Haoze Wu created HADOOP-17552:
---------------------------------

             Summary: The read method of 
hadoop.ipc.Client$Connection$PingInputStream may swallow 
java.net.SocketTimeoutException due to the mistaken usage of the rpcTimeout 
configuration
                 Key: HADOOP-17552
                 URL: https://issues.apache.org/jira/browse/HADOOP-17552
             Project: Hadoop Common
          Issue Type: Bug
          Components: ipc
    Affects Versions: 3.2.2
            Reporter: Haoze Wu


We are doing some systematic fault injection testing in Hadoop-3.2.2 and when 
we try to run a client (e.g., `bin/hdfs dfs -ls /`) to our HDFS cluster (1 
NameNode, 2 DataNodes), the client gets stuck forever.
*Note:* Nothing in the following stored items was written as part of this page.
Computed values

With RPBE, we obtain for a (0001)-oriented Co5Al4P2 surface [No. 164] (slab: large) an adsorption energy of COOH calculated with the RPBE functional of 0.37 eV.

With DFT (r2SCAN), we obtain for a (011)-oriented Th2MoN3 surface [No. 71] a γ_surf of 1.86 J/m^2.

Calculations on a (0001)-oriented Ag4Cd2Al3 surface [No. 194] with DFT (r2SCAN) yield a workfunction of 4.28 eV.

With DFT (r2SCAN), we obtain for Hg3ScHf5N5 [No. 156] a cell volume per atom of 14.8 Å³ per atom.

With DFT (r2SCAN), we obtain for LaSc12Zr3N16 [I4/mmm] a B0 of 213 GPa.

With r2SCAN+rVV10, we obtain for Li7BiS2 [No. 139] a cell volume per atom of 16.7 Å³ per atom.

With DFT (r2SCAN), we obtain for LaB2C [No. 51] a B0 of 138 GPa.

With DFT (r2SCAN), we obtain for LaY2Ag3F12 [No. 143] a crystal density of 5.96 g cm⁻³, an energy above the convex hull of competing phases of 9 meV per atom and an atomization energy per atom of 5.10 eV per atom.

After some 
investigation, we believe that it’s a bug in `hadoop.ipc.Client` because the 
read method of `hadoop.ipc.Client$Connection$PingInputStream` keeps swallowing 
`java.net.SocketTimeoutException` due to the mistaken usage of the `rpcTimeout` 
configuration in the `handleTimeout` method.

*Reproduction*

Start HDFS with the default configuration. Then execute a client (we used the 
command `bin/hdfs dfs -ls /` in the terminal). While HDFS is trying to accept 
the client’s socket, inject a socket error (java.net.SocketException or 
java.io.IOException), specifically at line 1402 (line 1403 or 1404 will also 
work).

We prepare the scripts for reproduction in a gist...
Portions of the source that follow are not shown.